TEAMNAME - Editorial

Alternate approach-
Given problem can be solved using bit set as well-

  1. We give distinct bit id to each prefix alphabet( e.g let x=1 b=10 c=100 etc in case we have 3 alphabets in prefixes)

  2. We maintain a map of suffixes where <suffix, val>, here val is an integer bitset and 1 bit represents prefixes that make funny word so if we have a funny words xbad, bbad; then ‘bad’ suffix will have val as 011 (continuing from example in point 1 taking 'x’and ‘b’ will result in funny word [hence bit 1 and 2 is set to 1] while taking ‘c’ will not so 3rd bit which belongs to ‘c’ is 0)

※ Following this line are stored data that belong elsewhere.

Calculated properties

KBaP in F-43m; DD-r²SCANH; calculated smallest valence-to-conduction band gap at the same k-point: 2.350 eV
Ag2ZrCl6 in R-3; HSE06+D3(BJ); calculated smallest valence-to-conduction band gap at the same k-point: 4.238 eV; hole effective mass mh* harmonically averaged over directions: 4.291 m₀; Voigt–Reuss–Hill shear modulus: 6.72 GPa; Young's modulus (Voigt–Reuss–Hill average): 18.35 GPa; C11: 32.72 GPa; C12: 22.92 GPa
compound & space group & functional & remark & energy relative to the composition-weighted average of Cs$_{3}$H$_{2}$F and Na$_{3}$H$_{2}$F in their I4/mmm forms [meV/atom] \\
\hline
Cs$_{5}$NaH$_{4}$F$_{2}$ & #65 & LDA & doubtful: the cell and its end members may not have kept one structure & 54.19 \\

DFT results

* Ag$_4$CoS$_3$ (Pca2$_1$, #29): r²SCAN+rVV10 magnetic moment per atom 0.0 μB per atom
* AuClTe$_2$ (Cmcm, #63): r²SCAN+rVV10 magnetic moment per atom 0.0 μB per atom
* O$_5$RuZn$_3$ (Pmma, #51): r²SCAN+U magnetic moment per atom 0.0 μB per atom
* orthorhombic CoMnSi: DFT-r2SCAN magnetic moment per atom 1.3 μB per atom
* Fe$_2$PdS$_4$ (P2$_1$/c, #14): r²SCAN+rVV10 magnetic moment per atom 0.0 μB per atom
* Ag$_3$Al$_2$F$_{12}$Fe$_3$O$_3$ (R32, #155): DFT-r2SCAN magnetic moment per atom 0.0 μB per atom
* GeSe$_6$Y$_2$Zr (C2/m, #12): r²SCAN+rVV10 magnetic moment per atom 0.0 μB per atom
* AgO$_2$Ti (Pmn2$_1$, #31): r²SCAN+U magnetic moment per atom 0.0 μB per atom
* BiO$_6$PtRh$_2$ (Cmmm, #65): DFT-r2SCAN magnetic moment per atom 0.0 μB per atom
* O$_6$RuSi (P$\bar{1}$, #2): r²SCAN+U+rVV10 magnetic moment per atom 0.1 μB per atom
* S$_7$Si$_3$ (P2$_1$/c, #14): r²SCAN+rVV10 magnetic moment per atom 0.0 μB per atom
* Mg$_3$O$_4$V (Cmm2, #35): DFT-r2SCAN magnetic moment per atom 0.0 μB per atom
Calculations on VAg4 (C2/m) with PBEsol yield a N(E) within ~0.4 eV of EF of 0.735 states/eV per atom, a frequency of the highest optical mode at Γ in the computed cell of 205.0 cm⁻¹ and a maximum local spin moment of 2.407 Bohr magnetons.
Calculations on Ti2RuNi2Si5 (I4mm) (I4mm ordered phase, 56% dissimilar pairs) with v2-sregTM yield a N(E) within ~0.4 eV of EF of 0.470 states/eV per atom.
First-principles data

LaSO (Cmce), (110) surface, 13.4 Å film; SevenNet-0 (machine-learned potential); surface energy 0.7 J/m²
FePd (P-6m2), (11-20) surface, 8.2 Å film; DFT (PBE); surface energy 1.5 J/m²
PdSe2 (Pa-3), (010) surface, 6.3 Å film; MACE-MPA-0 (machine-learned potential); surface energy 0.2 J/m²
trigonal Rb2PdC2 (P-3m1), (11-20) slab, 8.0 Å thick layer; PET-OMAD-S (machine-learned potential); surface energy 0.3 J/m²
With rev-vdW-DF2//r2SCAN+rVV10, we obtain for the reaction Ru(EtCp)2 → C14H17Ru* + H* (by C-H scission; Ru(EtCp)2 = bis(ethylcyclopentadienyl)ruthenium) at a full inhibitor layer of trimethoxy(propyl)silane (bound by Si(nPr)(OMe)3 → SiC5H13O2* + CH2O* + ½ H2; 2.0 per nm²) on bare Mo(110) (1.54 nm² cell) (remark: not checked against measurements; an unconfirmed saddle) a TS energy relative to separated reactants of 0.47 eV, a reaction barrier from the adsorbed state of 1.16 eV and an E$_{TS}$(inhibited) − E$_{TS}$(uninhibited), each at its best site of 3.16 eV.

Calculations on a stack of two antiparallel PtS$_2$ monolayers slipping from the AbC AcB to the AbC BaC stacking sequence (stacking order: bottom → top, anions: uppercase) with optB86b-vdW (remark: not checked against measurements) yield a lattice constant (fixed at the monolayer value) of 3.544 Å, a Δ(V$_{vac}$,top − V$_{vac}$,bottom) of -205.2 mV, a 2D switchable OOP polarization (half the absolute change in dipole moment per area) of 0.908 pC/m, a 2D elastic tensor component C$_{11}$ of one layer of 86.7 N/m and a 2D elastic tensor component C$_{12}$ of one layer of 24.2 N/m.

First-principles data

pair of neutral Si atoms in vacuum, lowest electronic state found, relative to the separate atoms
functional: scalar-relativistic ωB97M-V
remark: not checked against measurements
E_int at R = 1.5 Å: 4.556 eV
E_int at R = 1.6 Å: 1.693 eV
E_int at R = 1.8 Å: -1.478 eV
E_int at R = 2 Å: -2.861 eV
Compound	Space group	System	Theory	Calculated band gap Eg [eV]	experimental value
monoclinic KAsF4	C2, no. 5	biaxially strained by +0.75% in the (001) plane	GW (G₀W₀@r²SCAN)	8.42	-
orthorhombic V5Pd	Cmmm, no. 65	-2.25% strain along the [001] axis, no transverse cell relaxation	HSE	0.00	-
trigonal GaAl2N3	P-3m1, no. 164	under 4 GPa pressure	HSE	4.44	GaAl2N3 (alloy, P63mc): band gap = 4.87 eV (film, optical transmittance and reflectance)
rhombohedral Ba2BiSbO6	R-3, no. 148	-	HISS	3.56	-
rhombohedral Sc3In2Al2N7	R-3m, no. 166	-	PBE0	2.47	-
rhombohedral Hf2TaTi3N6	R32, no. 155	-	r²SCAN	0.00	-
cubic MoSnO4	P2_13, no. 198	-	LDA	3.27	-
Cd4TeS3	P-43m	-	B3PW91	1.84	-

Simulation summary

With DFT-r2SCAN, we obtain for the (001) facet of SrW2O6 (C2/m, No. 12) a surface energy per unit area of 0.93 J m-2.
With DFT-r2SCAN, we obtain for the (01-15) facet of β-TeO3 a surface energy per unit area of 1.56 J m-2.
Calculations on the (10-1) facet of V3Si2O8 (P2_1/c, No. 14) with DFT-r2SCAN yield a surface energy per unit area of 1.07 J m-2.
Calculations on the (110) facet of chalcopyrite CdSiP2 with r2SCAN+rVV10 yield a surface energy per unit area of 0.95 J m-2.
Calculations on the (100) surface of Li2BiSe3 (P-1) with DFT-r2SCAN yield a surface energy per unit area of 0.23 J m-2.
Calculations on the (010) facet of MnGeO3 perovskite with DFT-r2SCAN yield a surface energy per unit area of 1.20 J m-2.
With DFT-r2SCAN, we obtain for the (10-10) facet of WCo7 (P-6m2, No. 187) a surface energy per unit area of 2.44 J m-2.
Calculations on the (013) facet of TaCuAl (Amm2, No. 38) with DFT-r2SCAN yield a surface energy per unit area of 2.37 J m-2.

  3. Then we iterate over set of distinct suffixes (let it be suffix) and take its XOR with all other suffixes (let it be suffix1)
    , let it be called res (result)

  4. We take then take AND of res&suffix and call it m, and similarly res&suffix1 and call it n, then number of possible solutions between given pair of suffixes is bit_count(m)*bit_count(n) ( bit_count(n)bit_count(m) is taken next time when same pair is taken in reverse order)
    eg-
    let suffix ‘bad’ has val of suffix is 1010101
    and ‘cat’ has value of suffix1 val 1111100 then
    res is 0101001
    and m=0000001 & n=0101000 so possible ways is bit count(m)
    bit count(n)
    2 * 1 is our answer for given pair

  5. We add this value to count and print the result once all pairs is done
    O(sufixf^2) is time complexity achieved

    Python solution- CodeChef: Practical coding for everyone

great approach…

Time complexity is not O(n^2) in editorial

my O(n^2) solution gives TLE
https://www.codechef.com/viewsolution/48245664